The throwback cover of Free Energy’s debut Stuck On Nothing makes it clear: The record is supposed to fit neatly with the best rock albums of 30 years ago—and it does. Take a listen to the stomping, freewheeling party-rocker “Bang Pop,” with its textbook hooks and soaring chant, and try not to imagine it blasting out the speakers of some mulleted teenager’s 1976 Pontiac Trans Am ala Dazed And Confused. Produced by James Murphy (of LCD Soundsystem) for his DFA label, Stuck On Nothing shares none of his irony: With ambitious, thick grooves and a thoroughly easygoing, feel-good attitude, there’s nothing disingenuous or contrived about the Philadelphia band’s sound.

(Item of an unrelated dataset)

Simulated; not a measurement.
{"formula": "SrCaAuBi", "space_group": "F-43m", "property": "band gap", "method": {"name": "HSE06, without phonons or spin–orbit coupling, but for the values that name the coupling", "program": "dft"}, "notes": ["The change that spin–orbit coupling makes to the gap is from HSE06 made self-consistent with it.", "The gap with the coupling is the one to compare with measurement.", "In our tests on 16 gaps under 4 eV, HSE06 with the coupling was 0.2 eV narrower than measured on average, and it can be 1 eV narrower in an ionic crystal.", "The remaining notes are on the crystal's structure and ground state.", "The ground state's two gaps alone don't show whether spin–orbit coupling has inverted the bands."], "caution": "Some of these results are doubtful; see the notes after them.", "values": {"band_gap_eV": 0.43, "gap_type": "direct", "valence_top_at": "L", "conduction_bottom_at": "L", "least_direct_gap_eV": 0.43, "band_gap_with_spin_orbit_eV": 0.17, "least_direct_gap_with_spin_orbit_eV": 0.17}, "structure": {"cell": {"a": 7.726}, "sites": [["Sr", "4a", 0, 0, 0], ["Ca", "4b", 0.5, 0.5, 0.5], ["Au", "4c", 0.25, 0.25, 0.25], ["Bi", "4d", 0.75, 0.75, 0.75]], "relaxed_in": "r²SCAN+rVV10", "starting_structure": "a calculated one from the Alexandria database"}, "ground_state": {"method": "r²SCAN+rVV10", "program": "dft", "energy_above_hull_meV_per_atom": 54, "band_gap_eV": 0.5, "band_gap_with_spin_orbit_eV": 0.23, "magnetic_order": "none"}, "notes_on_the_results": {"notes": ["In so narrow a gap the coupling may have inverted the bands, which this calculation doesn't check."], "on_the_method": {"known_error": "In our tests on 27 semiconductors to which it gave under 1 eV, HSE06 missed the measured gap by 0.2 eV on average."}}, "run_times": {"this_property": ["HSE06 single point with band energies (4 atoms, 5×5×5 k-mesh, bands at 3 k-points): 21 s on 16 vCPUs (AMD EPYC).", "HSE06+SOC single point with band energies, 6 runs (4 atoms, 5×5×5 k-mesh): from 2.0 min (bands at 2 k-points) to 3.0 min (bands at 15 k-points) on 16 vCPUs (AMD EPYC), summing to 16 min.", "Together these used 4.3 vCPU-hours."]}}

Even on tracks that, on the surface, might seem a bit hokey, Free Energy succeeds with loose enthusiasm and unbridled confidence; yes, “Free Energy” sounds like a Thin Lizzy song, but authentically so. It’s all of the sunny, uncomplicated fun of classic glam-rock, with none of the silliness: Take, for example, “Hope Child,” which starts out sounding like a Kiss cover, and the six-and-a-half-minute “Wild Winds,” both of which wrap in layered, anthemic harmonies that bands such as T. Rex would never have touched. Unrestrained rock that vibes like this is never out of place.